Caution: Splitting a naive spliterator may cause buffering. In parallel streams, the first eager operation (stateful or terminal) can evoke heavy memory usage if the initial spliterator's trySplit() relies on buffering many/large elements. For instance, Spliterators.AbstractSpliterator and Spliterators.IteratorSpliterator (often used when converting an iterator to a spliterator) both split by instantiating an array and advancing elements into it, then returning a spliterator over the array. Each time the original spliterator splits, the capacity of the array it instantiates and fills is increased (up to a threshold). If the original spliterator covers sufficiently many/large elements, it can eventually run out of memory attempting to split.

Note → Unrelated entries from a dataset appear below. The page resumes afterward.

Relaxed crystal structures

Sc2CrN3 (P-3m1), relaxed in r2SCAN:
{"group": "P-3m1", "cell": {"a": 3.105, "c": 7.481}, "sites": [["Cr", "1a", 0, 0, 0], ["Sc", "2d", "1/3", "2/3", 0.6756], ["N", "2d", "1/3", "2/3", 0.1524], ["N", "1b", 0, 0, 0.5]]}

Sc2MoN3 (P63/mmc), relaxed in r2SCAN:
{"group": "P6_3/mmc", "cell": {"a": 3.055, "c": 15.857}, "sites": [["Mo", "2b", 0, 0, 0.25], ["Sc", "4f", "1/3", "2/3", 0.5803], ["N", "4f", "1/3", "2/3", 0.1714], ["N", "2a", 0, 0, 0]]}

Sc2VON2 (P-3m1), relaxed in r2SCAN:
{"group": "P-3m1", "cell": {"a": 3.129, "c": 7.467}, "sites": [["V", "1a", 0, 0, 0], ["Sc", "2d", "1/3", "2/3", 0.6887], ["N", "2d", "1/3", "2/3", 0.1628], ["O", "1b", 0, 0, 0.5]]}

Sc2VON2 (P21/m), no spin, relaxed in r2SCAN:
{"group": "P2_1/m", "cell": {"a": 5.349, "b": 3.095, "c": 7.459, "beta": 90.25}, "sites": [["Sc", "2e", 0.0797, 0.25, 0.3061], ["Sc", "2e", 0.4178, 0.25, 0.6852], ["V", "2e", 0.7232, 0.25, 0.0001], ["O", "2e", 0.7532, 0.25, 0.4995], ["N", "2e", 0.0874, 0.25, 0.8456], ["N", "2e", 0.4162, 0.25, 0.1634]]}

Sc2VON2 (P3m1), relaxed in r2SCAN:
{"group": "P3m1", "cell": {"a": 3.138, "c": 7.507}, "sites": [["V", "1a", 0, 0, 0], ["N", "1b", "1/3", "2/3", 0.1452], ["Sc", "1c", "2/3", "1/3", 0.3083], ["N", "1a", 0, 0, 0.4971], ["Sc", "1b", "1/3", "2/3", 0.6545], ["O", "1c", "2/3", "1/3", 0.8234]]}

Sc2VON2 (Immm), relaxed in r2SCAN:
{"group": "Immm", "cell": {"a": 3.113, "b": 4.425, "c": 9.251}, "sites": [["V", "2a", 0, 0, 0], ["Sc", "4i", 0, 0, 0.3279], ["O", "2d", 0.5, 0, 0.5], ["N", "4j", 0.5, 0, 0.1667]]}

Relaxed structures: Si2CO2

In a sheet of Si2CO2, one Si atom in 8 was replaced by Al or Ga. All runs used one cell of 20 atoms, in which the atoms and the in-plane lattice relaxed.

A sheet of Si2CO2, relaxed in PBEsol (VASP):
20
Lattice="5.878 0 0 0 5.878 0 0 0 16.8464" pbc="T T F"
O 0 0 6.499
O 2.939 0 6.499
O 0 2.939 6.499
O 2.939 2.939 6.499
Si 1.47 0 7.325
Si 4.409 0 7.325
Si 1.47 2.939 7.325
Si 4.409 2.939 7.325
C 1.47 1.47 8.423
C 4.409 1.47 8.423
C 1.47 4.409 8.423
C 4.409 4.409 8.423
Si 0 1.47 9.521
Si 2.939 1.47 9.521
Si 0 4.409 9.521
Si 2.939 4.409 9.521
O 0 0 10.347
O 2.939 0 10.347
O 0 2.939 10.347
O 2.939 2.939 10.347

Al substituting for Si in a sheet of Si2CO2, 1 in 8, relaxed in PBEsol (VASP):
20
Lattice="5.9628 0 0 0 5.7745 0 0 0 16.8464" pbc="T T F"
O 3.084 0 6.37
O 5.86 0 6.37
O 0.007 2.887 6.522
O 2.975 2.887 6.522
Al 1.491 0 7.119
Si 4.472 0 7.215
Si 1.491 2.887 7.344
Si 4.472 2.887 7.302
C 4.472 1.43 8.449
C 4.472 4.344 8.449
C 1.491 1.458 8.489
C 1.491 4.317 8.489
Si 0.002 1.441 9.553
Si 2.98 1.441 9.553
Si 0.002 4.333 9.553
Si 2.98 4.333 9.553
O 2.996 0 10.404
O 5.948 0 10.404
O 3.019 2.887 10.403
O 5.926 2.887 10.403

Ga substituting for Si in a sheet of Si2CO2, 1 in 8, spin-polarized, relaxed in PBEsol (VASP):
20
Lattice="5.979 0 0 0 5.7924 0 0 0 16.8464" pbc="T T F"
O 3.124 0 6.316
O 5.845 0 6.316
O 0.007 2.896 6.533
O 2.983 2.896 6.533
Ga 1.495 0 7.172
Si 4.484 0 7.208
Si 1.495 2.896 7.331
Si 4.484 2.896 7.309
C 4.484 1.432 8.443
C 4.484 4.36 8.443
C 1.495 1.49 8.511
C 1.495 4.302 8.511
Si 3.001 1.448 9.557
Si 5.968 1.448 9.557
Si 3.001 4.344 9.557
Si 5.968 4.344 9.557
O 3.005 0 10.398
O 5.964 0 10.398
O 3.036 2.896 10.407
O 5.932 2.896 10.407

Relaxed structures: Cs2YAgF6

In Cs2YAgF6, one Ag atom in 4 was replaced by Cd or Au. All runs used one cell of 40 atoms, in which the atoms and the lattice relaxed.

Cs2YAgF6 (Fm-3m), relaxed in r2SCAN+rVV10:
{"group": "Fm-3m", "cell": {"a": 9.152}, "sites": [["Ag", "4a", 0, 0, 0], ["Cs", "8c", 0.25, 0.25, 0.25], ["F", "24e", 0, 0, 0.2641], ["Y", "4b", 0, 0, 0.5]]}

Cd substituting for Ag in Cs2YAgF6 (Fm-3m), 1 in 4, spin-polarized, relaxed in r2SCAN:
{"group": "Pm-3m", "cell": {"a": 9.267}, "sites": [["Ag", "3c", 0, 0.5, 0.5], ["Cd", "1a", 0, 0, 0], ["Cs", "8g", 0.2519, 0.2519, 0.2519], ["F", "6e", 0, 0, 0.2677], ["F", "6f", 0.2659, 0.5, 0.5], ["F", "12h", 0, 0.2346, 0.5], ["Y", "1b", 0.5, 0.5, 0.5], ["Y", "3d", 0, 0, 0.5]]}

Cd substituting for Ag in Cs2YAgF6 (Fm-3m), 1 in 4, spin-polarized, relaxed in PBE:
{"group": "Pm-3m", "cell": {"a": 9.434}, "sites": [["Ag", "3c", 0, 0.5, 0.5], ["Cd", "1a", 0, 0, 0], ["Cs", "8g", 0.2517, 0.2517, 0.2517], ["F", "6e", 0, 0, 0.2699], ["F", "6f", 0.2683, 0.5, 0.5], ["F", "12h", 0, 0.2322, 0.5], ["Y", "1b", 0.5, 0.5, 0.5], ["Y", "3d", 0, 0, 0.5]]}

Cd substituting for Ag in Cs2YAgF6 (Fm-3m), 1 in 4, spin-polarized, relaxed in r2SCAN+rVV10:
{"group": "Pm-3m", "cell": {"a": 9.194}, "sites": [["Ag", "3c", 0, 0.5, 0.5], ["Cd", "1a", 0, 0, 0], ["Cs", "8g", 0.252, 0.252, 0.252], ["F", "6e", 0, 0, 0.2666], ["F", "6f", 0.2649, 0.5, 0.5], ["F", "12h", 0, 0.2356, 0.5], ["Y", "1b", 0.5, 0.5, 0.5], ["Y", "3d", 0, 0, 0.5]]}

Au substituting for Ag in Cs2YAgF6 (Fm-3m), 1 in 4, relaxed in r2SCAN:
{"group": "Pm-3m", "cell": {"a": 9.245}, "sites": [["Ag", "3c", 0, 0.5, 0.5], ["Au", "1a", 0, 0, 0], ["Cs", "8g", 0.2499, 0.2499, 0.2499], ["F", "6e", 0, 0, 0.267], ["F", "6f", 0.2654, 0.5, 0.5], ["F", "12h", 0, 0.2346, 0.5], ["Y", "1b", 0.5, 0.5, 0.5], ["Y", "3d", 0, 0, 0.5]]}

Au substituting for Ag in Cs2YAgF6 (Fm-3m), 1 in 4, relaxed in PBE:
{"group": "Pm-3m", "cell": {"a": 9.408}, "sites": [["Ag", "3c", 0, 0.5, 0.5], ["Au", "1a", 0, 0, 0], ["Cs", "8g", 0.2499, 0.2499, 0.2499], ["F", "6e", 0, 0, 0.2689], ["F", "6f", 0.2677, 0.5, 0.5], ["F", "12h", 0, 0.2323, 0.5], ["Y", "1b", 0.5, 0.5, 0.5], ["Y", "3d", 0, 0, 0.5]]}

Au substituting for Ag in Cs2YAgF6 (Fm-3m), 1 in 4, relaxed in r2SCAN+rVV10:
{"group": "Pm-3m", "cell": {"a": 9.173}, "sites": [["Ag", "3c", 0, 0.5, 0.5], ["Au", "1a", 0, 0, 0], ["Cs", "8g", 0.2499, 0.2499, 0.2499], ["F", "6e", 0, 0, 0.2661], ["F", "6f", 0.2644, 0.5, 0.5], ["F", "12h", 0, 0.2357, 0.5], ["Y", "1b", 0.5, 0.5, 0.5], ["Y", "3d", 0, 0, 0.5]]}
Relaxed structures: I41md TaAs(001) on Fm-3m TiN(100)

4 cells of TaAs(001) on 5 of TiN(100), with [100] along [01-3]; the film is strained by −2.6% and −2.6% in the plane and +2.6% along its normal. The learned potential PET-MAD placed the film on the substrate, for up to three pairs of terminations. DFT then relaxed up to 6 Å on each side of the interface, with the rest of the substrate held and the rest of the film rigid, and the same atoms of each slab alone.

The interface (16 As, 30 N, 16 Ta and 30 Ti atoms), relaxed in r2SCAN+rVV10:
92
Lattice="2.9929 5.9858 0 -5.9858 2.9929 0 0 0 35.84" pbc="T T F"
N -5.984 2.993 6.534
N -2.991 2.993 6.534
N 0.001 2.993 6.534
N -2.991 5.985 6.534
N 0.001 5.985 6.534
Ti -1.496 1.494 6.716
Ti -4.489 4.487 6.716
Ti -1.496 4.487 6.716
Ti 1.497 4.487 6.716
Ti -1.496 7.48 6.716
N -1.497 1.495 8.697
Ti -2.995 2.991 8.717
Ti -0.002 2.991 8.717
N -4.49 4.488 8.697
N -1.497 4.488 8.697
N 1.496 4.488 8.697
Ti -2.995 5.984 8.717
Ti -0.002 5.984 8.717
Ti 2.991 5.984 8.717
N -1.497 7.481 8.697
Ti -1.499 1.496 10.797
N -2.993 2.992 10.827
N 0 2.992 10.827
Ti -4.492 4.489 10.797
Ti -1.499 4.489 10.797
Ti 1.494 4.489 10.797
N -2.993 5.984 10.827
N 0 5.985 10.827
N 2.992 5.984 10.827
Ti -1.499 7.482 10.797
N -1.498 1.496 12.874
Ti -5.98 2.997 12.928
Ti -3.002 2.989 12.928
Ti -0.004 2.999 12.931
N -4.491 4.495 12.93
N -1.505 4.489 12.929
N 1.502 4.489 12.929
Ti -2.994 5.985 12.934
Ti 0.001 5.979 12.931
N -1.498 7.476 12.93
Ti -1.498 1.497 14.949
N -5.976 2.99 15.006
N -3.006 2.996 15.005
N 0.002 3.005 15.003
N -0.005 5.974 15.003
Ti -4.481 4.529 15.075
Ti -1.54 4.495 15.076
Ti 1.535 4.484 15.076
N -2.995 5.986 15.123
Ti -1.509 7.443 15.075
Ti 0.03 0.137 17.041
N -1.498 1.497 16.978
Ti -3.024 2.856 17.039
Ti -0.134 3.021 17.029
Ti 0.129 5.959 17.029
N -1.566 4.408 17.285
N -4.566 4.564 17.308
N 1.561 4.573 17.285
Ti -2.995 5.987 17.26
N -1.423 7.41 17.306
Ta 0.789 2.16 19.406
Ta -2.141 3.805 19.392
Ta 2.13 5.182 19.393
Ta -0.797 6.826 19.405
As -1.501 1.501 20.374
As -4.494 2.996 20.406
As -0.005 4.493 20.44
As -2.997 5.99 20.407
Ta -0.014 0.754 22.376
Ta -2.988 2.247 22.376
Ta 1.5 3.744 22.398
Ta -1.509 5.243 22.398
As -0.751 2.998 23.417
As -3.752 4.489 23.415
As 0.742 5.989 23.417
As -2.243 7.492 23.416
Ta -1.501 1.501 25.392
Ta -4.494 2.997 25.392
Ta -0.004 4.494 25.392
Ta -2.997 5.99 25.392
As 0.744 2.249 26.419
As -2.249 3.745 26.419
As 2.24 5.242 26.419
As -0.752 6.738 26.419
Ta -0.756 2.989 28.436
Ta -3.749 4.485 28.436
Ta 0.74 5.982 28.436
Ta -2.252 7.478 28.436
As -0.009 0.746 29.431
As -3.002 2.242 29.431
As 1.487 3.738 29.431
As -1.506 5.235 29.431

The strained slab of I41md TaAs(001) alone (16 As and 16 Ta atoms), relaxed in r2SCAN+rVV10:
32
Lattice="2.9929 5.9858 0 -5.9858 2.9929 0 0 0 23.04" pbc="T T F"
Ta -0.587 6.864 6.45
Ta 0.742 2.039 6.45
Ta -2.421 3.619 6.45
Ta 2.237 5.451 6.45
As -0.034 4.441 7.146
As -2.973 6.042 7.146
As -1.466 1.573 7.548
As -4.534 2.923 7.548
Ta 1.489 3.745 9.225
Ta -1.504 5.241 9.225
Ta -0.007 0.752 9.448
Ta -3 2.249 9.447
As -0.734 3.039 10.383
As -3.727 4.536 10.374
As 0.72 5.947 10.374
As -2.273 7.444 10.383
Ta -1.503 1.501 12.356
Ta -4.496 2.997 12.356
Ta -0.007 4.494 12.356
Ta -3 5.99 12.356
As 0.741 2.249 13.383
As -2.251 3.745 13.383
As 2.238 5.242 13.383
As -0.755 6.738 13.383
Ta -0.759 2.989 15.399
Ta -3.751 4.485 15.399
Ta 0.738 5.981 15.399
Ta -2.255 7.478 15.399
As -0.012 0.745 16.395
As -3.005 2.242 16.395
As 1.485 3.738 16.395
As -1.508 5.234 16.395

Caution: Amplifying operations that feed into a pipeline-wrapping spliterator may cause buffering. Lazy operations necessarily wrap the upstream pipeline in a spliterator. When we initially call tryAdvance() on this upstream-wrapping spliterator (StreamSpliterators.WrappingSpliterator), it calls tryAdvance() on the incoming pipeline spliterator, passing a consumer that applies the upstream pipeline operations and ultimately pushes output elements into a buffer. This buffer is because the pipeline may contain amplifying operations that can produce multiple output elements per input element from the incoming spliterator. The next time tryAdvance() is called on the upstream-wrapping spliterator, it will poll from the buffer if it is not empty. So, in the case that we have an upstream-wrapping spliterator over large amplifying operations, and we consume it with tryAdvance(), we can actually use a lot of memory.

See examples

// The simplest example to demonstrate an OutOfMemoryError due to buffering is to use the spliterator()
// lazy terminal op to wrap an infinitely-amplifying upstream, and then tryAdvance() the spliterator:
Stream.of(0).flatMap(_ -> Stream.generate(() -> 0)).spliterator().tryAdvance(_ -> {});  // Throws OOME

// But since parallel-lazy stateful ops also wrap the upstream in a spliterator,
// we can evoke this OOME a few other ways:
//                                 |  "large" amplifying operation        |  lazy operation that |  operation that causes
//                                 |  (infinite in this case)             |  wraps upstream in a |  tryAdvance() to be called
//                                 v                                      v  spliterator         v  on the wrapping spliterator
Stream.of(0).parallel().unordered().flatMap(_ -> Stream.generate(() -> 0)).skip(10)              .findFirst();  // All
Stream.of(0).parallel().unordered().flatMap(_ -> Stream.generate(() -> 0)).limit(10)             .findFirst();  // of
Stream.of(0).parallel().unordered().flatMap(_ -> Stream.generate(() -> 0)).takeWhile(i -> i < 10).findFirst();  // these
Stream.of(0).parallel().unordered().flatMap(_ -> Stream.generate(() -> 0)).dropWhile(i -> i < 10).findFirst();  // throw
Stream.of(0).parallel().unordered().flatMap(_ -> Stream.generate(() -> 0)).distinct()            .findFirst();  // OOME

// Above we used the short-circuiting findFirst() operation to ensure we call tryAdvance() instead
// of forEachRemaining() on the incoming spliterator. However, even non-short-circuiting operations
// like forEach() will still cause tryAdvance() to be called on the upstream-wrapping spliterator in
// most of these cases, since _that_ spliterator is wrapped in the lazy stateful op's spliterator,
// and most of those have a forEachRemaining() that calls tryAdvance() on the wrapped spliterator.
Stream.of(0).parallel().unordered().flatMap(_ -> Stream.generate(() -> 0)).skip(10)              .forEach(_ -> {});  // These
Stream.of(0).parallel().unordered().flatMap(_ -> Stream.generate(() -> 0)).limit(10)             .forEach(_ -> {});  // still
Stream.of(0).parallel().unordered().flatMap(_ -> Stream.generate(() -> 0)).takeWhile(i -> i < 10).forEach(_ -> {});  // throw
Stream.of(0).parallel().unordered().flatMap(_ -> Stream.generate(() -> 0)).dropWhile(i -> i < 10).forEach(_ -> {});  // OOME

// Except this one! StreamSpliterators.DistinctSpliterator.forEachRemaining()
// calls forEachRemaining() on the wrapped spliterator:
Stream.of(0).parallel().unordered().flatMap(_ -> Stream.generate(() -> 0)).distinct()            .forEach(_ -> {});  // No OOME; Runs forever

// There are also a few parallel-eager stateful ops that wrap the upstream in a spliterator
// before consuming it with tryAdvance().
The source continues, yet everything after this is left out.